---- Text under study

Problems deploying 20.0.3 alongside our production instance

Greetings all,
I’m trying to deploy 20.0.3 alongside our production keycloak instance (older version) we’re deploying everything in kubernetes. I’ve got a seperate DB configured and all the authentication/access worked out forthat, also I’m using different ports from our production instance, however the deployment fails, and goes into CLBO.
The logs from the deployment show the following:

2023-02-13 14:26:37,418 WARN  [org.infinispan.statetransfer.InboundTransferTask] (jgroups-9,devkeycloak-66f67f6c9d-7slwg-2994) ISPN000210: Failed to request state of cache authenticationSessions from node keycloak-6944c8bf7b-fn5d4-16218, segments {0-255}: org.infinispan.commons.CacheException: ExceptionResponse(java.io.EOFException)

--------

*Work instruction*
Which dotted names starting with "org." or "java." appear in the log line of the forum post about deploying 20.0.3 alongside a production instance? List all of them in order of appearance.

---- Listed records

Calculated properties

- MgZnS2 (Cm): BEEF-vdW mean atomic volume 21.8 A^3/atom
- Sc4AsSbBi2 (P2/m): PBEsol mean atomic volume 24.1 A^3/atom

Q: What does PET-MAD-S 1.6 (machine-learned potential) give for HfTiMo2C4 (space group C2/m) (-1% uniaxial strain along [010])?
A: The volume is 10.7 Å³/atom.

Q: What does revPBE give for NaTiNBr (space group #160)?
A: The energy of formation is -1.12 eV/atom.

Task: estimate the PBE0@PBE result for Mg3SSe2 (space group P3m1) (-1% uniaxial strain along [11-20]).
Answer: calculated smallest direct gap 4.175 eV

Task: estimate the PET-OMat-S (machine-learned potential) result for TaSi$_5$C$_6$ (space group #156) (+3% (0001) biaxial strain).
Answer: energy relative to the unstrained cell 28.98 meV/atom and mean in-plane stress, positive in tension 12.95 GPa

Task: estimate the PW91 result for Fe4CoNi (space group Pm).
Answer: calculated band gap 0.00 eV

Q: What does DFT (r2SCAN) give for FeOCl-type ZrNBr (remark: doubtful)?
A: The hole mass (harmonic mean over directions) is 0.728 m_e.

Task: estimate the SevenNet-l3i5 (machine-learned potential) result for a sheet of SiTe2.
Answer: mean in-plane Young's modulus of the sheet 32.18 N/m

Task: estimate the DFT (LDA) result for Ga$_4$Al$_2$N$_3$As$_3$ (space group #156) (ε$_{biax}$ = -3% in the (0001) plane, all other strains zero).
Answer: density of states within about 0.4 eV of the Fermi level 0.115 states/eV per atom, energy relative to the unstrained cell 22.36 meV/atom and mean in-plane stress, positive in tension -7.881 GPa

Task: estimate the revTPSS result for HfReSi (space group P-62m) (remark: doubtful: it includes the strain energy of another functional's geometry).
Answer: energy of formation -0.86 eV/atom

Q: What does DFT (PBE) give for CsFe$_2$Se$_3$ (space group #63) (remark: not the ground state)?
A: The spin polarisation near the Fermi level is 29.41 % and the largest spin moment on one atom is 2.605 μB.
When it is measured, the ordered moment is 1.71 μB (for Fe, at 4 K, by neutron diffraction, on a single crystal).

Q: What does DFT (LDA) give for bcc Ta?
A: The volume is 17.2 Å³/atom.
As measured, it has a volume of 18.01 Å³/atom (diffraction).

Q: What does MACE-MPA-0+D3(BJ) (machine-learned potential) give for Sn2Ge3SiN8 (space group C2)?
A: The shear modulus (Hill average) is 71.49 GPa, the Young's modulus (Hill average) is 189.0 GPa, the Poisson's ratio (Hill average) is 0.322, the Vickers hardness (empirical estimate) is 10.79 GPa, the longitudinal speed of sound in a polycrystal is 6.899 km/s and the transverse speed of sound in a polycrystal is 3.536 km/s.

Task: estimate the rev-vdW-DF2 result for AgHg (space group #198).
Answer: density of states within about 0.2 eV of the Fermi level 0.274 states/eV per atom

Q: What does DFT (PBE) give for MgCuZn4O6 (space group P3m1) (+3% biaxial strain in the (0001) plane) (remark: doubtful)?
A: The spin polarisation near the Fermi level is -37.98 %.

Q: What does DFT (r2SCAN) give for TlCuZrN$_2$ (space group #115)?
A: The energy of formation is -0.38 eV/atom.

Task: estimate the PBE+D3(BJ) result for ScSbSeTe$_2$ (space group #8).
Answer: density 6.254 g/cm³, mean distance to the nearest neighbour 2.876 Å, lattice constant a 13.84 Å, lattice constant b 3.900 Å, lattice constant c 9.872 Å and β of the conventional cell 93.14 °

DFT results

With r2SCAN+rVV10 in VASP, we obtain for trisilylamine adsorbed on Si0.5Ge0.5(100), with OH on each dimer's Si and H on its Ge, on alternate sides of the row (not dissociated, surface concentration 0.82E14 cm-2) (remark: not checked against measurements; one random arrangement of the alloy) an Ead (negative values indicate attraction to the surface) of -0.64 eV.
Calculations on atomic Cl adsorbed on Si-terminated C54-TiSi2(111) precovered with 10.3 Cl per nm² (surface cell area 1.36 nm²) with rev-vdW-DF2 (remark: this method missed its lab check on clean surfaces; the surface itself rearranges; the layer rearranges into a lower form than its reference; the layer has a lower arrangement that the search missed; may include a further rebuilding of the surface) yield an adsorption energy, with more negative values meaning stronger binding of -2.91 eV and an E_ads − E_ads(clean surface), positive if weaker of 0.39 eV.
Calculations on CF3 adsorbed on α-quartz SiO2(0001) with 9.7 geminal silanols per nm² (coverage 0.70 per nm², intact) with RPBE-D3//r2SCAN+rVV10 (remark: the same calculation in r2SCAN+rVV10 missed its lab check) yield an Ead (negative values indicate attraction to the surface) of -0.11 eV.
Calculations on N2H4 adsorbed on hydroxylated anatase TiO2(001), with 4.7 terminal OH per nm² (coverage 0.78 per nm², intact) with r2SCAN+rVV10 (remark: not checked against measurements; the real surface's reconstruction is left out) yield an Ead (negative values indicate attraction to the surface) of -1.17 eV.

--------

*Written response*
- org.infinispan.statetransfer.InboundTransferTask
- org.infinispan.commons.CacheException
- java.io.EOFException